Chennai Mathematical Institute

Seminars




2.00 pm, Seminar Hall
An algorithm to compute the nucleolus of binary assignment games

T.E.S. Raghavan
University of Illinois at Chicago.
08-03-17


Abstract

Suppose "n" boys and "n" girls are to find suitable mates of opposite sex from among them. Each boy could indicate his acceptable set of girls among them. Similarly each girl can indicate her acceptable set of boys among them. Suppose we are able to find full matching, with say boy "k" acceptable to girl "k", and vice versa k=1, 2,... n. The main question is to determine the dominating persons between the matched pairs. It is possible to convert this problem into a cooperative TU game and use either the Shapley value or the nucleolus of this game as a measure of the relative strengths of the person within a matched pair. While the Shapley value has an explicit formula, it is hopelessly difficult to compute it even for these simpler class of TU games. In fact nucleolus is more amenable and we can exploit an alternative characterization of the nucleolus as the lexicographic geometric center as found by Maschler, Peleg and Shapley. While Solymosi and Raghavan gave an algorithm exploiting MPS theorem for the general assignment games, for binary assignment games one can straight away start with the southwest corner core element and one is able to search for the longest path with an associated graph and settle down the relative strengths of mates represented by vertices of the graph along this path.

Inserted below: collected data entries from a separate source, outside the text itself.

Simulation summary

orthorhombic KNa2P (No. 71)
functional: AFQMC
cohesive energy: 2.034 eV/atom

zinc-blende ZnSe
functional: AFQMC
cohesive energy: 2.868 eV/atom
lab value: cohesive energy 2.58 eV per atom (printed per chemical bond, four bonds per atom pair)

orthorhombic GeN (No. 58)
functional: AFQMC
cohesive energy: 4.467 eV/atom

MgCdO2 (R-3m)
functional: AFQMC
cohesive energy: 4.143 eV/atom

orthorhombic BeCa2O3 (No. 44)
functional: AFQMC
cohesive energy: 5.386 eV/atom

trigonal BaAg2S2 (No. 164)
functional: AFQMC
cohesive energy: 3.742 eV/atom

rhombohedral ZnAlAsSe (No. 160)
functional: AFQMC
cohesive energy: 3.384 eV/atom

tetragonal Li2MgZnAs2 (No. 115)
functional: AFQMC
cohesive energy: 2.748 eV/atom

monoclinic CsKH2S2 (No. 6)
functional: AFQMC
cohesive energy: 2.967 eV/atom

RbKSe5 (Cm)
functional: AFQMC
cohesive energy: 2.753 eV/atom

tetragonal Li2AgPS4 (No. 121)
functional: AFQMC
cohesive energy: 3.545 eV/atom

orthorhombic CO2 (No. 33)
functional: AFQMC
cohesive energy: 5.277 eV/atom

tetragonal NaInSiO4 (No. 82)
functional: AFQMC
cohesive energy: 5.089 eV/atom

tetragonal MgSe (No. 119)
functional: AFQMC
cohesive energy: 3.587 eV/atom
lab value: MgSe (phase not stated): cohesive energy 662 kJ/mol (heats of formation)

rhombohedral ZnS (No. 166)
functional: AFQMC
cohesive energy: 3.053 eV/atom
lab value: ZnS (phase not stated): cohesive energy 615.51 kJ/mol (atomisation enthalpy at 298 K)

NaF2H (P63/mmc)
functional: AFQMC
cohesive energy: 3.665 eV/atom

DFT results

Within AM05, the (001) surface of CaZnSn intermetallic (Pnma) (7.9 Å thick film) (remark: doubtful: it includes the strain energy of another functional's geometry) is found to have a surface energy of 1.05 J/m2. Within HSE06, the (100) surface of Pt₃Cu₄ intermetallic (C2/m) (10.4 Å thick film) (remark: doubtful: it includes the strain energy of another functional's geometry) is found to have a surface energy of 1.61 J/m2. Within SCAN+rVV10, β-AgGaO₂(100) (8.2 Å thick film) is found to have a computed bandgap of 0.56 eV. When bulk AgGaO2 (Pna21) is measured, the band gap is 2.2 eV (powder). The (110) surface of In2AsSb (I-42d) (13.4 Å film) was studied in HSE06, where its computed min. direct gap equals 1.088 eV. When InAs0.50Sb0.50 (alloy, zinc blende, F-43m) is measured, the band gap is 0.11 eV (film, 5 K, magneto-infrared transmission). Within r2SCAN, the (010) surface of HfZrCoSi2 (C2/m) (5.8 Å film) is found to have a vacuum work function of 4.17 eV. Sc₂TeSe(112̄0) (P6̄m2) (9.7 Å thick film) was studied in HISS (remark: doubtful: it includes the strain energy of another functional's geometry), where its surface energy equals 0.78 J/m2. The (100) surface of FePt (C2/m) (8.6 Å film) was studied in PBEsol, where its magnetic moment equals 1.67 μB/atom. Manganese substituting for iridium (Mn_{Ir}) in sodium magnesium iridium hydride (NaMgIrH₆) (F4̄3m) (1 in every 4 substituted) was studied in r2SCAN, where its a-axis lattice constant equals 6.796 Å, its mean dopant-site bond length (CN = 6) equals 1.617 Å and its ΔV/V (per-atom volumes) equals -0.516 %. aluminum indium oxide (AlIn₃O₆) (Imm2) was studied in HSE06 (remark: doubtful: the cell and its end members may not have kept one structure), where its energy relative to the composition-weighted average of Al₂O₃ and In₂O₃ in their P63/mmc forms equals 159.4 meV/atom. PtCo₂CuRuAl₅ (Cm) was studied in PET-OMat-S (machine-learned potential), where its atomic volume equals 14.2 A^3/atom. Nickel substituting for cobalt (Ni_{Co}) in Mn₃Co intermetallic (P4/mmm) (1 in every 8 substituted) was studied in r2SCAN (remark: doubtful), where its density of electronic states g(E) within roughly 0.4 eV on either side of the Fermi level equals 0.480 states/eV per atom, its spin polarization near EF equals 6.27 %, its total spin magnetic moment of the cell equals 40.34 Bohr magnetons and its largest on-site spin moment equals 3.670 Bohr magnetons. Within HSE06, a neutral N interstitial in TaMo4N5 (Amm2) (50-atom cell) is found to have a density of electronic states g(E) within roughly 0.4 eV on either side of the Fermi level of 0.386 states/eV per atom.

## orthorhombic CaLa₃Bi₂ (No. 71)
r²SCAN results
E_f: -0.85 eV per atom

## monoclinic Hf₂GeO₆ (No. 5)
PBE results
E_f: -2.78 eV per atom

## Si2CS2 (I-4m2)
HSEsol results
E_f: -0.47 eV per atom

## NaMgSb (P63/mmc)
HSEsol results
E_f: -0.51 eV per atom

## rhombohedral CsBe₂(BO₃)F₂ (No. 155)
r²SCAN results
E_f: -3.04 eV per atom

## CrGe (Pnma), no spin
r²SCAN results
E_f: 0.27 eV per atom

## orthorhombic Hf₂WO₆ (No. 65)
r²SCAN results
E_f: -3.09 eV per atom

## monoclinic YbAs₂O₄Cl (No. 14)
r²SCAN results
E_f: -1.95 eV per atom

## trigonal BaSc₂ZrSe₆ (No. 149)
r2SCAN+rVV10 results
E_f: -1.94 eV per atom

## Nb2ZnBi2 (Immm)
PBE results
E_f: 0.22 eV per atom

## monoclinic Li₂Mn₂(PO₄)₃ (No. 14)
r2SCAN+U results
E_f: -2.37 eV per atom

## Ti3Pt3Sn2Ge (P3m1)
r²SCAN results
E_f: -0.93 eV per atom

## cubic CsBiF₆ (No. 216)
r²SCAN results
E_f: -2.36 eV per atom

## cubic Tl₃TaS₄ (No. 215)
r²SCAN results
E_f: -0.68 eV per atom

## cubic K₃TlBr₄ (No. 221)
r2SCAN+rVV10 results
E_f: -1.72 eV per atom

## monoclinic K₄Mn₃H₂S₆ (No. 5)
r²SCAN results
E_f: -1.12 eV per atom

## hexagonal ScMn₃Fe₃P₄ (No. 187)
r²SCAN results
E_f: -0.67 eV per atom

## trigonal Cs₃Ba₆Ge₂Cl₇ (No. 162)
r²SCAN results
E_f: -1.93 eV per atom

## orthorhombic CsI₂Br (No. 62)
r2SCAN+rVV10 results
E_f: -1.06 eV per atom

## orthorhombic KCuCrSe₃ (No. 63)
PBE results
E_f: -0.60 eV per atom

## sylvanite AgAuTe₄
vdW-DF3-opt2 results
E_f: -0.06 eV per atom

## tetragonal LiAgFeF₆ (No. 102)
r2SCANh results
E_f: -2.36 eV per atom

## orthorhombic ZrCoSi (No. 62), no spin
r²SCAN results
E_f: -0.81 eV per atom

## orthorhombic ScNiB (No. 62)
r²SCAN results
E_f: -0.55 eV per atom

Unlike the algorithm of Solymosi and Raghavan, here Hardwick works on the same digraph by removing all edges whose end vertices are settled (we know their nucleolus values for the individual members of the pairs). In many Western societies, same sex marriage is becoming a more acceptable mate system and this leads to the problem of measuring the relative strength of mates who are part of the maximal matching on a general graph. While Kuhns Hungarian algorithm locates the maximal matching in the bipartite case, Edmunds blossom algorithm and Berge-Tuttes theorem on the number of odd components of a graph and the minmax connection is used to split the graph into components containing blossoms and the determination of the nucleolus which works with such a split and via coloring algorithm.